Answer
$\dfrac{4\tan{x}\cos^2{x}-2\tan{x}}{1-\tan^2{x}}=\sin{2x}\\\\$
Work Step by Step
Use a graphing utility to graph the given expression. (Refer to the graph below,)
Notice that the graph is identical with the graph of $\sin{2x}$.
This means that $\dfrac{4\tan{x}\cos^2{x}-2\tan{x}}{1-\tan^2{x}}=\sin{(2x)}$.

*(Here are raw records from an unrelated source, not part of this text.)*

* hexagonal Sc$_2$ZnC (scandium zinc carbide) (space group P6$_3$/mmc, #194): r²SCAN interband ε2 (0.5 eV) 41, interband ε2 (0.75 eV) 47, interband ε2 (1 eV) 36, interband ε2 (1.25 eV) 18, interband ε2 (1.5 eV) 9.9, interband ε2 (2 eV) 11
* orthorhombic Na$_4$Au$_2$BiSb (sodium gold bismuth antimonide) (space group Amm2, #38): r2SCAN+rVV10 distance to the next valence band 0.11 eV
* tetragonal ZrRh$_5$Si (zirconium rhodium silicide) (space group P4/mmm, #123): r²SCAN theoretical band gap 0.00 eV
* K2Rh2USe6 (space group C2/m): r2SCAN+rVV10 shifted to the HSE06 gap refractive index at 589 nm (perpendicular to the ab plane) 2.65, refractive index at 589 nm (at 17° from b) 3.40, refractive index at 589 nm (at 17° from a) 3.58
* CDO-type zeolite SiO$_2$ (space group Cmcm, #63): r²SCAN electron mass (along c) 0.58 m_e, electron mass (along a) 0.61 m_e, electron mass (along b) 0.72 m_e [experimental value: SiO2 (amorphous): electron mass 0.5 m_e (film, tunnelling effective mass, thermally grown thin oxide, Fowler-Nordheim tunnelling)]
* CaOBr2 (space group Cm): r²SCAN energy of formation -1.71 eV per atom
* Y10PtIn3 (space group P63/mmc): r²SCAN mean Bader basin volume (Y) 23.5 Å³, mean Bader basin volume (Pt) 41.0 Å³, mean Bader basin volume (In) 42.9 Å³
* BaNbV2O8 (space group P-3m1): r2SCAN+U mean Bader basin volume (Ba) 25.0 Å³, mean Bader basin volume (Nb) 9.4 Å³, mean Bader basin volume (V) 7.9 Å³, mean Bader basin volume (O) 17.2 Å³
* tetragonal LaRhSi$_3$ (lanthanum rhodium silicide) (space group I4mm, #107): r²SCAN states at the Fermi level 0.36 per eV per atom
* orthorhombic ScVO$_2$Br$_2$ (space group Pmm2, #25): r2SCAN+U+rVV10 mean Bader charge (Sc) 2.04 e, mean Bader charge (V) 1.85 e, mean Bader charge (O) -1.33 e, mean Bader charge (Br) -0.62 e
* tetragonal Y-Sc-Zn compound YSc$_5$Zn$_4$ (space group P4/mmm, #123): r²SCAN interband ε2 (3 eV) 10, interband ε2 (5 eV) 6.1
* K2SrSnSe4 (space group I-42m): r2SCAN+rVV10 volume 29.4 Å³ per atom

Work on the left side of the equation above by writing each function using $\sin{x}$ and $\cos{x}$ only:
\begin{align*}
\require{cancel}
\dfrac{4\tan{x}\cos^2{x}-2\tan{x}}{1-\tan^2{x}}&=\dfrac{4\left(\frac{\sin{x}}{\cos{x}}(\cos^2{x})\right)-2\left(\frac{\sin{x}}{\cos{x}}\right)}{1-\left(\frac{\sin{x}}{\cos{x}}\right)^2}\\\\
&=\dfrac{4\sin{x}\cos{x}-\left(\frac{2\sin{x}}{\cos{x}}\right)}{1-\frac{\sin^2{x}}{\cos^2{x}}}\\\\
&=\dfrac{\frac{(4\sin{x}\cos{x})\cdot \cos{x}}{\cos{x}}-\frac{2\sin{x}}{\cos{x}}}{\frac{\cos^2{x}}{\cos^2{x}}-\frac{\sin^2{x}}{\cos^2{x}}}\\\\
&=\dfrac{\frac{4\sin{x}\cos^2{x}}{\cos{x}}-\frac{2\sin{x}}{\cos{x}}}{\frac{\cos^2{x}-\sin^2{x}}{\cos^2{x}}}\\\\
&=\dfrac{\frac{4\sin{x}\cos^2{x}-2\sin{x}}{\cos{x}}}{\frac{\cos^2{x}-\sin^2{x}}{\cos^2{x}}}\\\\
&=\dfrac{4\sin{x}\cos^2{x}-2\sin{x}}{\cos{x}} \cdot \frac{\cos^2{x}}{\cos^2{x}-\sin^2{x}}\\\\
&=\dfrac{4\sin{x}\cos^2{x}-2\sin{x}}{\cancel{\cos{x}}} \cdot \frac{\cos^\cancel{2}{x}}{\cos^2{x}-\sin^2{x}}\\\\
&=\left(4\sin{x}\cos^2{x}-2\sin{x}\right) \cdot \frac{\cos{x}}{\cos^2{x}-\sin^2{x}}\\\\
\end{align*}
Factor out $(2\sin{x})$ to obtain:
\begin{align*}
\dfrac{4\tan{x}\cos^2{x}-2\tan{x}}{1-\tan^2{x}}&=2\sin{x}\left(2\cos^2{x}-1\right) \cdot \frac{\cos{x}}{\cos^2{x}-\sin^2{x}}\\\\
\end{align*}
Recall:
(1) $2\cos^2{A}-1=\cos{(2A)}\\$
(2) $\cos^2{A}-\sin^2{A}=\cos{(2A)}$
Use the rules above to obtain:
\begin{align*}
\require{cancel}
\dfrac{4\tan{x}\cos^2{x}-2\tan{x}}{1-\tan^2{x}}&=2\sin{x}\left(\cos{2x}\right) \cdot \frac{\cos{x}}{\cos{2x}}\\\\
\dfrac{4\tan{x}\cos^2{x}-2\tan{x}}{1-\tan^2{x}}&=2\sin{x}\left(\cancel{\cos{2x}}\right) \cdot \frac{\cos{x}}{\cancel{\cos{2x}}}\\\\
\dfrac{4\tan{x}\cos^2{x}-2\tan{x}}{1-\tan^2{x}}&=2\sin{x}\cos{x}\\\\
\end{align*}
Recall:
$\sin{2x}=2\sin{x}\cos{x}$
Thus, using the rule above gives:
$$\dfrac{4\tan{x}\cos^2{x}-2\tan{x}}{1-\tan^2{x}}=\sin{2x}\\\\$$